Question

i am having problems solveing x^2-3x-1=0

Answer 1

What problem?

Answer 2

Are you using the Quadratic Formula?

Answer 3

thats what i dont understand

Answer 4

did this help?

Answer 5

meverett, it's the solution. Of course it helps.

Answer 6

ohhh ... I do not learn by someone giving me a solution ...

Answer 7

meverett, as I stated earlier, your methods are not that great.

Answer 8

yes but is that how you simplify it also how did you get it

Answer 9

You have good intentions meverett, but they are not as effective as you want them to be.

Answer 10

opps he has a question, maybe time to second think

Answer 11

Hero is using completing the square method, you can notice that L.H.S of the equation is being reduced to a square form.

Answer 12

Hero, I think you made a typo in there :)
should be x^2 - 3x + 9/4

Answer 13

and then applying square root gives the solution.

Answer 14

\[\Large \begin{array}{l}
\frac{{ - b \pm \sqrt {{b^2} - 4ac} }}{{2a}}\\
{x^2} - 3x - 1 = 0\\
a = 1,b = - 3,c = - 1\\
\frac{{3 \pm \sqrt {{{( - 3)}^2} - (4 \cdot 1 \cdot - 1)} }}{{2 \cdot 1}}\\
= \frac{{3 \pm \sqrt {9 + 4} }}{2}\\
= \frac{{3 \pm \sqrt {13} }}{2}
\end{array}\]

Answer 15

Yep, you're right jemurray

Answer 16

Hero, how did we get this?

• _Assignment_: Answer 11 in the thread on solving x^2-3x-1=0 identifies the method Hero is using. In one or two sentences, name this method and explain what that answer points to as the sign of it.

• _Data provided_:
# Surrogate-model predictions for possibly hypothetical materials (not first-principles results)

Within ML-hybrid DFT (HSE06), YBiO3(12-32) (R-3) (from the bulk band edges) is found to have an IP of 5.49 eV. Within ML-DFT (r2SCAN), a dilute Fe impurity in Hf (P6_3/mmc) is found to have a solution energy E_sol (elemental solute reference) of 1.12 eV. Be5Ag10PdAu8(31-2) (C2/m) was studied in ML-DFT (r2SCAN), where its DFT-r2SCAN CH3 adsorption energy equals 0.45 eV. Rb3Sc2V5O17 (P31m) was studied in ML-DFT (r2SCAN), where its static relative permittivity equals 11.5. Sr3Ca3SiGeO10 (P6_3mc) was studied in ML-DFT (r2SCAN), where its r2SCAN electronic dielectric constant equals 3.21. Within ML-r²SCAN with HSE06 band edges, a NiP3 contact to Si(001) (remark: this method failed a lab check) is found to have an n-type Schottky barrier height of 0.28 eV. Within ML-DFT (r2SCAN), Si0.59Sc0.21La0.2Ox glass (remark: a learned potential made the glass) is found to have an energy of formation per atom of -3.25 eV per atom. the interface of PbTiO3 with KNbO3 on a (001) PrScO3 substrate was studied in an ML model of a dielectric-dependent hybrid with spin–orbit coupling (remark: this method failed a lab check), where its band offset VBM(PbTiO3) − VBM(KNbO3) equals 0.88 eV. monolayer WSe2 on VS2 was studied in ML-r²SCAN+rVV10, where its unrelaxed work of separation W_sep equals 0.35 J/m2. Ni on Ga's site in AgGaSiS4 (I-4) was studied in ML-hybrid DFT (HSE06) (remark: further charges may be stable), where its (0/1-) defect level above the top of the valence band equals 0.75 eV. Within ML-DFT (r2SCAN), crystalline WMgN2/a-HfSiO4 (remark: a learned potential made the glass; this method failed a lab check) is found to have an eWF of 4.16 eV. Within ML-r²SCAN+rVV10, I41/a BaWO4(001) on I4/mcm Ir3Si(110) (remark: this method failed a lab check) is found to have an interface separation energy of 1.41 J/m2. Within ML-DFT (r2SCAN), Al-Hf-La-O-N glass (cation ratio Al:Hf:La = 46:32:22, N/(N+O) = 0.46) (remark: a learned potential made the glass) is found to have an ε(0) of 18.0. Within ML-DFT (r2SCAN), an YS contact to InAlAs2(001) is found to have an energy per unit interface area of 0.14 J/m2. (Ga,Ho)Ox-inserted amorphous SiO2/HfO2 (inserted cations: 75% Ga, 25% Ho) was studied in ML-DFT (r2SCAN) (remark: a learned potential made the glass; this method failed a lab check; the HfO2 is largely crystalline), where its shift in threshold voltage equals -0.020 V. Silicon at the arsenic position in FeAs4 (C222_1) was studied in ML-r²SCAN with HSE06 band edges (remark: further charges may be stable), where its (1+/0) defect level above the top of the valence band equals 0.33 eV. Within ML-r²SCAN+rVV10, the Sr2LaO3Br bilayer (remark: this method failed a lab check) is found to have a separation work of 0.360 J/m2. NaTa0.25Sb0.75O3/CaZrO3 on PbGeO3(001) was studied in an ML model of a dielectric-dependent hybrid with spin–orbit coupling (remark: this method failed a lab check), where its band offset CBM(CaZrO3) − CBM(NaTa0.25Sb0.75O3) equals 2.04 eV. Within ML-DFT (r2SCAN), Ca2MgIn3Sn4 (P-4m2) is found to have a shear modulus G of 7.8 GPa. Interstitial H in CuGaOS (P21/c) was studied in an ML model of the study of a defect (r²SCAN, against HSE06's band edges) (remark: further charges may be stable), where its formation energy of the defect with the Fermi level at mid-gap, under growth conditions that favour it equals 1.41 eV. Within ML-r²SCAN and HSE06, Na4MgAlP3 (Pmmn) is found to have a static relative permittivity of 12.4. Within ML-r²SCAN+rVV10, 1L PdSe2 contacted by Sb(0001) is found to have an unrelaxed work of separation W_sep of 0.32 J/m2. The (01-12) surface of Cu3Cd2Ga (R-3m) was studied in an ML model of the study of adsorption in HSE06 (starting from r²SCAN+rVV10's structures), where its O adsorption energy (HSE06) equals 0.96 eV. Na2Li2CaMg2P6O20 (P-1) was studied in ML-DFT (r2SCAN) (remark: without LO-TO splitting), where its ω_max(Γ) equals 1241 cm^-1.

• _Reply to the exercise_: The method is completing the square. The sign of it is that the left-hand side of the equation is being reduced to a square form.